Fashion had seen nothing like it for years. Outside in the street, there was hysteria. Inside, the industry's great and good—Alaïa, Elbaz, Jacobs, Theyskens, Tisci, Van Assche, Versace, von Furstenberg—gathered to see Raf Simons debut his first haute couture collection for Christian Dior. That it would be a success seemed a given, what with the evolving polish and confidence of Simons' "couture trilogy" for his previous employer, Jil Sander. That it would be such a triumph was a thrill. The avant-garde outsider from Antwerp insinuated himself into the hallowed history of haute couture with a tour de force that had both emotional and intellectual resonance. As the man himself said, "A shift is happening."
About that outsider thing: It's a position that has always loaned a crystal clarity to Simons' vision and has helped him to the purest interpretations of his inspirations. Here, he used that unusually heightened sense of focus to reflect on Christian Dior as architect, a notion that dovetailed neatly with his own obsession with construction. The first look—a tuxedo whose jacket was shaped after Dior's iconic Bar jacket, one of the most distinctive silhouettes in fashion—established an innate compatibility that reached across a half-century.

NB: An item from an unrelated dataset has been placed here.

ML estimates for materials that may not exist (not first-principles results).

With ML-r2SCAN, we obtain for NiRh2Ir3 in C2/c, No. 15 an enthalpy of formation of 0.0 eV/atom.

Simons has been engaged with this world for a while. Dior was obviously the guiding spirit of his fascination with midcentury couture (see the Q&A here) during his last seasons with Sander. But he approached an actual couture collection with an appropriate balance of reverence and iconoclasm. One key silhouette could best be defined as a full-skirted classic ball gown truncated at the peplum (a quote from a 1952 collection, according to the run of show), its skirt replaced by black silk cigarette pants. The formal past, the streamlined future, meeting in the middle. It was the same with the traditional Bucol silks woven to represent a painting, drips and all, by Sterling Ruby, one of the contemporary art world's hottest properties (and a Simons favorite). Past and future met again in an evening ensemble that matched the athletic ease of a citron silk knit to the grandeur of a floor-sweeping silk skirt. And the veils that Stephen Jones contributed to the finale may have been from Paris in the 1930's, but there is timeless allure in that look.
Simons returned to the flared hip of the Bar with a deep-pocketed coat-dress in red cashmere as well as a strapless dress in the same heartbreaking shade of pink that launched his last Sander show. That was the kind of subtle personal flourish that married his own story to Dior's history. It also underlined how much of an asset Simons will be not just to Dior but to couture itself. He can't help himself; he will bring a heart-on-his-sleeve human dimension to this remote and rarefied world.
But as he proved today, he certainly won't be doing it in a low-key way. Christian Dior's own obsession—flowers—was translated into salons lined ceiling to floor with panels of blooms: delphiniums in the blue room, orchids in the white room, mimosa in the yellow room, and so on. More than a million all told, making a gorgeous architectural abstraction of nature. There's some kind of metaphor about creative processes in there somewhere, but it's simpler to leave things with Simons' own definition of the day: "a blueprint."